Hey there, I seem to be stuck on an issue after having done as much research and Googling as I possibly can.
When using cURL to crawl pages I’m seeing more and more 403 Forbidden errors. Most pages are 403 Forbidden.
If I cURL a http:// url that re-directs to a https:// then it shows the 403 error.
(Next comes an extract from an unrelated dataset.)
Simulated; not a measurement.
{"formula": "MgHfCu2", "space_group": "P4/mmm", "property": "electric field gradients and quadrupole couplings", "method": {"name": "r²SCAN", "program": "dft", "known_error": "In our tests on 74 crystals, none a known magnet or with a U, 83 quadrupole couplings lay typically 10% from the measured ones, but small ones can be far off, and in four salts with nearly degenerate d orbitals Fe's Mössbauer splittings were mostly 1.6 to 3 times too large."}, "notes": ["The gradients are for atoms at rest. Vzz is the tensor's principal value of largest size. A coupling is the size of eQVzz/h, for the isotope's tabulated quadrupole moment Q (Stone, IAEA, INDC(NDS)-0833, 2021).", "Spin–orbit coupling is left out, which can move the gradients at and beside Hf. In our tests it moved some heavy elements' by next to nothing, and Bi's in Bi₂Se₃ by over half.", "The gradients are those of the magnetic state, whose order, uneven filling of the orbitals or slight distortion can give a site a gradient or an asymmetry that the structure's symmetry forbids. Where it makes a site's atoms differ, the largest is given. An NQR line leaves out the hyperfine field of that order, which would split it."], "caution": "Some of these results are doubtful; see the notes after them.", "values": {"sites": {"Mg": {"Vzz_1e21_V_per_m2": -1.0, "asymmetry": 0.0, "isotope": "25Mg", "quadrupole_coupling_size_MHz": 4.83, "highest_NQR_line_MHz": 1.45}, "Hf": {"Vzz_1e21_V_per_m2": 6.47, "asymmetry": 0.0, "isotope": "177Hf", "quadrupole_coupling_size_MHz": 527, "highest_NQR_line_MHz": 113}, "Cu": {"Vzz_1e21_V_per_m2": 0.45, "asymmetry": 0.0, "Vzz_axis": "along c", "isotope": "63Cu", "quadrupole_coupling_size_MHz": 2.37, "highest_NQR_line_MHz": 1.19}}}, "structure": {"cell": {"a": 3.174, "c": 6.444}, "sites": [["Mg", "1a", 0, 0, 0], ["Hf", "1b", 0, 0, 0.5], ["Cu", "2h", 0.5, 0.5, 0.2568]], "relaxed_in": "r²SCAN", "starting_structure": "a calculated one from the Open Quantum Materials Database"}, "ground_state": {"method": "r²SCAN", "program": "dft", "energy_above_hull_meV_per_atom": 65, "magnetic_order": "ferromagnetic", "kind_of_order_is_decided_in_this_method": false}, "notes_on_the_results": {"notes": ["By Löwdin's projections, Cu's d orbitals hold 9.72 electrons, and dxy + dx²−y² − (dxz + dyz)/2 − dz² is −0.01, with z along the axis of Vzz. These counts move charge from anions to cations, so they compare only between sites with like neighbours, and to about 0.03 electron. A positive imbalance makes Vzz more positive, but uneven p orbitals, which aren't counted, often outweigh it.", "At Mg and Hf, a coarser mesh of k-points may change the gradient by up to a quarter, or by 0.04 × 10²¹ V/m² where it is small.", "The remaining notes are on the crystal's structure and ground state.", "Another structure of this formula, one built by analogy with a form of HfCu₂Zn, in space group Fm-3m, lies 57 meV per atom below the crystal.", "The magnetic order is undecided, since a rougher run with opposed spins, which are slight within the atomic spheres, ended near or below parallel spins and wasn't followed up. DFT often gives a metal weak moments that the real one lacks, so this one's may not be real."]}, "run_times": {"this_property": ["r²SCAN single point with electric field gradients, 2 runs (4 atoms, spin-polarised): 42 s (5,832 k-points) and 91 s (15,000 k-points) on 16 vCPUs (Intel Xeon).", "r²SCAN single point (4 atoms, 3,150 k-points, spin-polarised): 2.1 min on 4 vCPUs (Intel Xeon).", "Together these used 44 vCPU-minutes."]}}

If I cURL the https:// then it’s just a blank page.
I have followed your instructions on your site about placing the cacert.pem file in my root which I have done. (However, didn’t get these from your site as your link is broken).
Here is my function for cURL. Wondered if you could let me know what I am doing wrong, or how I can fix this, in clear detail (please)…
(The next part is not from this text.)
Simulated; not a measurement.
{"formula": "GaVO4", "space_group": "Pnc2", "property": "band gap", "method": {"name": "HSE06, without phonons or spin–orbit coupling, but for the values that name the coupling", "program": "dft", "known_error": "In our tests on 25 oxides of early transition metals to which it gave 2 to 4 eV, HSE06 missed the measured gap, mostly an edge of absorption, by 0.4 eV on average, and was usually too wide."}, "notes": ["HSE06's band edges were sought on its k-mesh, at points where the ground state's bands lie at or near their edges, and where its own levels pointed to a narrower gap. So a place that symmetry doesn't fix is usually taken from those bands, and is only rough.", "Coordinates of k are in the reciprocal axes of the conventional cell."], "structure": {"cell": {"a": 4.766, "b": 4.408, "c": 5.573}, "sites": [["Ga", "2a", 0, 0, 0], ["V", "2b", 0.5, 0, 0.3549], ["O", "4c", 0.1861, 0.2186, 0.2766], ["O", "4c", 0.3393, 0.7435, 0.5409]], "relaxed_in": "r²SCAN", "starting_structure": "a calculated one from the Alexandria database"}, "values": {"band_gap_eV": 3.42, "gap_type": "indirect", "valence_top_at": "near k = (0.17, 0, 0)", "conduction_bottom_at": "near k = (0, 0, 0.42)", "least_direct_gap_eV": 3.49, "least_direct_gap_at": "near k = (0.2, 0.29, 0)", "band_gap_with_spin_orbit_eV": 3.41}, "ground_state": {"method": "r²SCAN", "program": "dft", "energy_above_hull_meV_per_atom": 43, "band_gap_eV": 2.31, "magnetic_order": "none"}, "notes_on_the_results": {"notes": ["The gap with spin–orbit coupling is HSE06's, less the 0.01 eV that the coupling takes from the gap in r²SCAN on this structure.", "The remaining notes are on the crystal's structure and ground state.", "The crystal lies 43 meV per atom above another structure of this formula, one built by analogy with a form of InVO₄, in space group Cmcm."]}, "run_times": {"this_property": ["HSE06 single point with band energies (12 atoms, 80 k-points, bands at 13 k-points): 24 s on 16 vCPUs (AMD EPYC).", "r²SCAN+SOC single point with band energies (12 atoms, 72 k-points, with a search for the band edges over many further k-points): 21 s on 16 vCPUs (AMD EPYC).", "Together these used 12 vCPU-minutes.", "Of these, the runs added for a study of the band edges with spin–orbit coupling (methods run: r²SCAN+SOC) used 5.6 vCPU-minutes.", "A calculation may also rest on runs that weren't added for it."]}}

function get_page_now($url) {
$ch = curl_init();
curl_setopt($ch, CURLOPT_URL,$url);
curl_setopt($ch, CURLOPT_HTTPHEADER, array(“User-Agent: Mozilla/5.0 (Windows; U; Windows NT 5.1; en-US; rv:1.8.1.15) Gecko/20080623 Firefox/2.0.0.15”) );
curl_setopt($ch, CURLOPT_NOBODY, false);
curl_setopt($ch, CURLOPT_CAINFO, getcwd() . “\cacert.pem”);
curl_setopt($ch, CURLOPT_FOLLOWLOCATION, true);
curl_setopt($ch, CURLOPT_AUTOREFERER, true);
curl_setopt($ch, CURLOPT_RETURNTRANSFER, true);
curl_setopt($ch, CURLOPT_TIMEOUT, 20);
curl_setopt($ch, CURLOPT_REFERER, $_SERVER[‘REMOTE_ADDR’]);
curl_setopt($ch, CURLOPT_SSL_VERIFYPEER, false);
$result= curl_exec ($ch);
curl_close ($ch);
return $result;
}
I have tried removing the CURLOPT_SSL_VERIFYPEER option too and still no luck.
I have also tried replacing the CURLOPT_HTTPHEADER line with this line…
curl_setopt($ch, CURLOPT_USERAGENT, “Mozilla/5.0 (Windows; U; Windows NT 5.1; en-US; rv:1.8.1.15) Gecko/20080623 Firefox/2.0.0.15”);
But still no joy.
If I need to add a cookie setopt then could you please let me know exactly how to do that. ie - the exact lines of code that I’d need to add.
I look forward to receiving some help. Much appreciated!
Best regards
Andy